The Paramount Decision

Coinciding with the HUAC investigations, the government also increased its scrutiny of the movie industry’s aggressive business practices. By the mid-1940s, the Justice Department demanded that the five major film companies—Paramount, Warner Brothers, Twentieth Century Fox, MGM, and RKO—end vertical integration, which involved the simultaneous control over production, distribution, and exhibition. In 1948, after a series of court appeals, the Supreme Court ruled against the film industry in what is commonly known as the Paramount decision, forcing the studios to gradually divest themselves of their theaters.

Although the government had hoped to increase competition, the Paramount case never really changed the oligopoly structure of the Hollywood film industry because it failed to challenge the industry’s control over distribution.
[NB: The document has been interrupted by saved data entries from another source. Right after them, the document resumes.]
Computed values

Y3Sb2Te, (10-10)-oriented film, thickness ≈ 11 Å, indexed as {211} in the underlying cubic cell, Lu substituted for the outermost Y / HISS / workfunction: 4.31 eV
Ir-Co compound Ir5Co (No. 189), (10-10) slab, 4.0 Å thick layer / r2SCAN meta-GGA (remark: not the ground state) / workfunction: 5.14 eV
| compound | space group | system | functional | remark | result |
|---|---|---|---|---|---|
| Mo2Ru | P-3m1, #164 | - | r²SCAN | - | minimum optical phonon frequency ω_min at the Γ point (imaginary modes negative) -49.65 cm-1 |
| Pb3FeNb2O9 | P-3m1, #164 | - | r²SCAN | - | minimum optical phonon frequency ω_min at the Γ point (imaginary modes negative) -82.51 cm-1 |
| Sr2IrH5 | I4mm, #107 | +3.6% uniaxial strain along [001], other dimensions held | DFT-LDA | - | minimum optical phonon frequency ω_min at the Γ point (imaginary modes negative) 109.8 cm-1 |
| CoPdNi2In | P3m1, #156 | - | GGA-PBEsol | - | minimum optical phonon frequency ω_min at the Γ point (imaginary modes negative) 107.8 cm-1 |
| SrCaBiBr | R3m, #160 | - | GGA-PBEsol | - | minimum optical phonon frequency ω_min at the Γ point (imaginary modes negative) 52.09 cm-1 |
| La2Zn2Sn | Immm, #71 | - | GGA-PBEsol | - | minimum optical phonon frequency ω_min at the Γ point (imaginary modes negative) 64.95 cm-1; e-ph coupling constant 0.866; electron mean free path λ (300 K) 2.019 nm |
| CdHfF6 | Fm-3m, #225 | at 16 GPa | GGA-PBEsol | - | minimum optical phonon frequency ω_min at the Γ point (imaginary modes negative) -148.5 cm-1; average high-frequency dielectric constant 2.182; directionally averaged long-wavelength refractive index 1.477; n_e − n_o 0.000 |
| Mg3Sc2Ru | P4/mmm, #123 | - | HSE | - | minimum optical phonon frequency ω_min at the Γ point (imaginary modes negative) 96.16 cm-1 |
| WRh | Pmma, #51 | - | HISS | doubtful: differences from other cells or methods may come from unequal k-meshes, smearings or other settings | minimum optical phonon frequency ω_min at the Γ point (imaginary modes negative) -55.74 cm-1 |
| ScPt2Al | P6_3/mmc, #194 | - | PET-OMat-S (machine-learned potential) | - | minimum optical phonon frequency ω_min at the Γ point (imaginary modes negative) 59.60 cm-1 |
| Cd2MnS3 | P6_3mc, #186 | +3% biaxial strain in the (11-20) plane | HSE | not the ground state | minimum optical phonon frequency ω_min at the Γ point (imaginary modes negative) 27.62 cm-1 |
| W3VSi2C6 | P3m1 | at 5 GPa | PET-MAD-S 1.6 (machine-learned potential) | - | minimum optical phonon frequency ω_min at the Γ point (imaginary modes negative) 35.32 cm-1 |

First-principles data

| Formula | Symmetry | Functional | Remark | Mixing energy relative to TaC and MoC in the Fm-3m structure [meV per atom] |
|---|---|---|---|---|
| TaMoC2 | P4/mmm | MS-B86bl | doubtful | -1.164 |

DFT results

Compound & Space group & System & Method & Average volume per atom [Å³/atom] \\
\hline
HfPtS4 & P2/m & - & SevenNet-0+D3(BJ) (machine-learned potential) & 18.8 \\
hexagonal ZnSnS$_2$ & P$\bar{6}$m2, #187 & at 1 GPa & optB88-vdW & 26.5 \\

Simulation summary

DFT-LDA gives NbRu3 (I4/mmm, tetragonal) (ε_[001] = -1.2%, uniaxial) a V/N of 14.1 Å^3/atom.

B3PW91 gives Ge2H2Cl4 (P21/c, monoclinic) a theoretical lowest direct bandgap of 5.726 eV.

HSE06 hybrid DFT gives ZnScBi (P4/nmm, tetragonal) a theoretical energy gap of 0.00 eV.

PBEsol+DMFT predicts that BaSrCo4P8 (P4/mmm, tetragonal) ((001) biaxial strain, ε = +1%) has a theoretical energy gap of 0.00 eV.

HSE06 hybrid DFT gives CsMg4SbAs2 (P4/mmm, tetragonal) (ε_biax = +2% in the (100) plane, all other strains zero) a theoretical lowest direct bandgap of 1.535 eV, an elastic strain energy of 4.439 meV per atom and a mean in-plane stress σ∥ (positive = tensile) of 1.181 GPa.

rev-vdW-DF2 predicts that Y2H2BrI3 (P-3m1, trigonal) (ordered P-3m1 structure with 20% unlike-atom pairs) has an E_form of -1.55 eV/atom.

PBEsol+D3(BJ) gives Zn2Sn2SiO8 (C2/m, monoclinic) an electron band mass of 0.24 m_0.

MACE-MPA-0 (machine-learned potential) predicts that La2NiCuGe2 (P-6m2) (+2% biaxial strain in the (0001) plane, other dimensions held) has an elastic strain energy of 8.914 meV per atom and a mean in-plane stress σ∥ (positive = tensile) of 3.102 GPa.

According to PBE, the (010) TaWO₄ surface (space group Cmmm) (film 3.6 angstroms in thickness) has a work function of 5.09 eV.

However, the 1948 decision did create opportunities in the exhibition part of the industry for those outside of Hollywood. In addition to art houses showing documentaries or foreign films, thousands of drive-in theaters sprang up in farmers’ fields, welcoming new suburbanites who embraced the automobile. Although drive-ins had been around since the 1930s, by the end of the 1950s more than four thousand existed. The Paramount decision encouraged new indoor theater openings as well, but the major studios continued to dominate distribution. By producing the most polished and popular films, they still influenced consumer demand and orchestrated where the movies would play.